In 2008, it became the first state to pass controversial legislation allowing schools to stop teaching evolution in science lessons and instead focus on the “controversy” of the conflict between Darwinism and creationism. Since then, a similar bill has been passed in Tennessee and more are proposed for eight other states.

Two years after the new curriculum was approved in Louisiana, a student at Baton Rouge Magnet High School made it his final-year project to get the bill repealed. Zack Kopplin (pictured right) won support from Nobel prizewinning chemist Sir Harold Kroto, but attempts to get the bill overturned were voted down.

After a third repeal attempt narrowly failed earlier this month, Mr Kopplin, now 19, has put his college studies on hold for a year to work full-time on a new campaign: the Second Giant Leap for Humankind, which opposes anti-science legislation and is calling for a trillion-dollar, decade-long investment in science education.

Speaking to TES, Mr Kopplin shrugged off the latest setback, saying that the momentum is with the repeal movement. “We will repeal this law, one way or another. It will happen, maybe not this year, but next year or the year after,” he said. “There’s a chance to be on the right side of history or the wrong side of history.”

The first repeal bill was rejected by the Louisiana State Senate Education Committee by five votes to one. In the second, the vote went two to one against, with most abstaining. This time, the committee voted three to two against.

“We are making progress. We are wearing them down; each year the votes get more close,” Mr Kopplin said. “They’re getting more worried about us.”

This year, the Discovery Institute, a pro-intelligent design thinktank based in Seattle, Washington, which created the model legislation used by Louisiana, felt the need to send a lobbyist.

Even the most liberal countries are not immune from clashes over evolution: in 2005, a Dutch education minister drew criticism from scientists for proposing the teaching of intelligent design to encourage debate between different religions.

In the UK, the rise of free schools, which can be set up by teachers, parents or charities and are exempt from following the national curriculum, has attracted interest from creationist groups. And members of the Discovery Institute have targeted UK schools, sending anti-Darwinist textbooks to their libraries.

But nowhere is the conflict as intense as it is in the US. And, according to Mr Kopplin, Louisiana is “ground zero” for the battle between creationism and science.

The legislation Mr Kopplin is opposing, the Louisiana Science Education Act, allows teachers to use supplemental materials that contradict established science, on the grounds that this encourages critical thinking.

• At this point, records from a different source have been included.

ML estimates for materials that may not exist (not simulated directly).

We ran ML-r2SCAN with HSE06 band edges on the Au₂Bi/InAlP₂(001) metal-semiconductor junction (remark: this method failed a lab check) and found that its Schottky barrier height for electrons is 1.30 eV.
When the PdSn/SiGe(001) metal-semiconductor junction is calculated with ML-r2SCAN with HSE06 band edges (remark: this method failed a lab check), the Schottky barrier height for electrons is 0.77 eV.
We ran ML-r2SCAN with HSE06 band edges on IrGa on GaN(000-1) (remark: this method failed a lab check) and found that its Schottky barrier height for electrons is 1.21 eV.
When the TiRh₃/AlN(0001) metal-semiconductor junction is calculated with ML-r2SCAN with HSE06 band edges (remark: this method failed a lab check), the Schottky barrier height for electrons is 3.20 eV.
We ran ML-r2SCAN with HSE06 band edges on the ScNi₂Ga/AlGaSb₂(110) metal-semiconductor junction (remark: this method failed a lab check) and found that its Schottky barrier height for electrons is 0.22 eV.
When the LaSi/O-terminated diamond(110) metal-semiconductor junction is calculated with ML-r2SCAN with HSE06 band edges (remark: this method failed a lab check), the Schottky barrier height for electrons is 2.69 eV.
When the TiPt₃/N-terminated diamond(001) metal-semiconductor junction is calculated with ML-r2SCAN with HSE06 band edges (remark: this method failed a lab check), the Schottky barrier height for electrons is 3.48 eV.
We ran ML-r2SCAN with HSE06 band edges on the La₅Si₃/H-terminated diamond(110) metal-semiconductor junction (remark: this method failed a lab check) and found that its Schottky barrier height for electrons is 3.93 eV.
We ran ML-r2SCAN with HSE06 band edges on the TaRh₃/InAlP₂(001) metal-semiconductor junction (remark: this method failed a lab check) and found that its Schottky barrier height for electrons is 1.07 eV.
We ran ML-r2SCAN with HSE06 band edges on the YPb₃/GaN(10-10) metal-semiconductor junction (remark: this method failed a lab check) and found that its Schottky barrier height for electrons is 0.78 eV.
When the Nb₃Pt/AlGaAs₂(001) metal-semiconductor junction is calculated with ML-r2SCAN with HSE06 band edges (remark: this method failed a lab check), the Schottky barrier height for electrons is 0.85 eV.
We ran ML-r2SCAN with HSE06 band edges on the InP₃/AlGaN₂(0001) metal-semiconductor junction (remark: this method failed a lab check) and found that its Schottky barrier height for electrons is 1.28 eV.
We ran ML-r2SCAN with HSE06 band edges on the NbRh₃/CdS(10-10) metal-semiconductor junction (remark: this method failed a lab check) and found that its Schottky barrier height for electrons is 0.20 eV.
When the HfSn/ZnTe(001) metal-semiconductor junction is calculated with ML-r2SCAN with HSE06 band edges (remark: this method failed a lab check), the Schottky barrier height for electrons is 1.08 eV.
We ran ML-r2SCAN with HSE06 band edges on the Sm/3C-SiC(001) metal-semiconductor junction (remark: this method failed a lab check; 4f levels left out) and found that its Schottky barrier height for electrons is 0.47 eV.
We ran ML-r2SCAN with HSE06 band edges on CaAu5 on α-Ga2O3(0001) (remark: this method failed a lab check) and found that its Schottky barrier height for electrons is 0.80 eV.
We ran ML-r2SCAN with HSE06 band edges on the Fe₃Ge/Ge(110) metal-semiconductor junction (remark: this method failed a lab check) and found that its Schottky barrier height for electrons is 0.51 eV.
When Ti3Sb on Si(110) is calculated with ML-r2SCAN with HSE06 band edges (remark: this method failed a lab check), the Schottky barrier height for electrons is 0.30 eV.
We ran ML-r2SCAN with HSE06 band edges on the Zr₃In/GaN(0001) metal-semiconductor junction (remark: this method failed a lab check) and found that its Schottky barrier height for electrons is 0.91 eV.
We ran ML-r2SCAN with HSE06 band edges on the NiGa/GaN(000-1) metal-semiconductor junction (remark: this method failed a lab check) and found that its Schottky barrier height for electrons is 0.79 eV.
We ran ML-r2SCAN with HSE06 band edges on V2B3 on c-BN(110) (remark: this method failed a lab check) and found that its Schottky barrier height for electrons is 3.11 eV.
We ran ML-r2SCAN with HSE06 band edges on the TiNiGa/SiGe(110) metal-semiconductor junction (remark: this method failed a lab check) and found that its Schottky barrier height for electrons is 0.54 eV.
We ran ML-r2SCAN with HSE06 band edges on the TiIr/AlGaAs₂(110) metal-semiconductor junction (remark: this method failed a lab check) and found that its Schottky barrier height for electrons is 0.76 eV.
We ran ML-r2SCAN with HSE06 band edges on the ScAl₃/ZnO(000-1) metal-semiconductor junction (remark: this method failed a lab check) and found that its Schottky barrier height for electrons is -0.13 eV.
We ran ML-r2SCAN with HSE06 band edges on the IrSn₂/diamond(110) metal-semiconductor junction (remark: this method failed a lab check) and found that its Schottky barrier height for electrons is 4.22 eV.
When Fe3Si on Si(110), with segregated Ca is calculated with ML-r2SCAN with HSE06 band edges (remark: this method failed a lab check), the Schottky barrier height for electrons is 0.28 eV.
When the MgY/diamond(110) metal-semiconductor junction is calculated with ML-r2SCAN with HSE06 band edges (remark: this method failed a lab check), the Schottky barrier height for electrons is 4.32 eV.
We ran ML-r2SCAN with HSE06 band edges on the NbSn₂/Si(111) metal-semiconductor junction, with O segregated at the interface (remark: this method failed a lab check) and found that its Schottky barrier height for electrons is 0.51 eV.
We ran ML-r2SCAN with HSE06 band edges on the Ti₂AlN/BAs(110) metal-semiconductor junction (remark: this method failed a lab check) and found that its Schottky barrier height for electrons is 1.36 eV.
We ran ML-r2SCAN with HSE06 band edges on the TiPt₈/4H-SiC(0001) metal-semiconductor junction (remark: this method failed a lab check) and found that its Schottky barrier height for electrons is 1.96 eV.
When the PdSn₄/InGaP₂(001) metal-semiconductor junction is calculated with ML-r2SCAN with HSE06 band edges (remark: this method failed a lab check), the Schottky barrier height for electrons is 0.91 eV.
When MgGa2 on c-BN(110) is calculated with ML-r2SCAN with HSE06 band edges (remark: this method failed a lab check), the Schottky barrier height for electrons is 2.28 eV.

“Bottom line, at the end of the day, we want our kids to be exposed to the best facts: let’s teach them about the Big Bang theory, let’s teach them about evolution,” Louisiana governor Bobby Jindal told the television network NBC in a recent interview. “I’ve got no problem if a school board, a local school board, says, `we want to teach people about creationism’. Some people have these beliefs as well - let’s teach them about intelligent design.”

Mr Kopplin said that no one knows how many schools are using creationist materials and that the act has been designed in a way that makes it difficult to audit.

Some school boards have responded to the act by expressing their support for creationism. In 2010, Livingston Parish school board member David Tate said: “We let them teach evolution to our children, but I think all of us sitting up here on this school board believe in creationism. Why can’t we get someone with religious beliefs to teach creationism?”

But others have made their opposition clear: last year the Orleans Parish School Board received hundreds of messages of support after it voted to ban any science textbook “which presents creationism or intelligent design as science or scientific theories”.

Mr Kopplin said that senators who voted for the act feared that conservative groups would back rival candidates in primary elections if they did not support the law.

“There are enough people on the committee who know evolution is right,” he said. “But we have to advocate against powerful groups such as the Louisiana Family Forum, the group recognised as getting the law passed and the most powerful lobbying group in Louisiana. It’s the one group that wants the law.”

The latest repeal attempt was supported by one Democratic and one Republican senator. The other Democratic senator opposed the repeal, explaining that he had been cured by a spiritual healer and feared that repealing the act could “lock the door on being able to view ideas from many places, concepts from many cultures”.

“If I closed my mind when I saw this man - in the dust, throwing some bones on the ground, semi-clothed - if I had closed him off and just said, `That’s not science. I’m not going to see this doctor,’ I would have shut off a very good experience for myself,” he told the committee.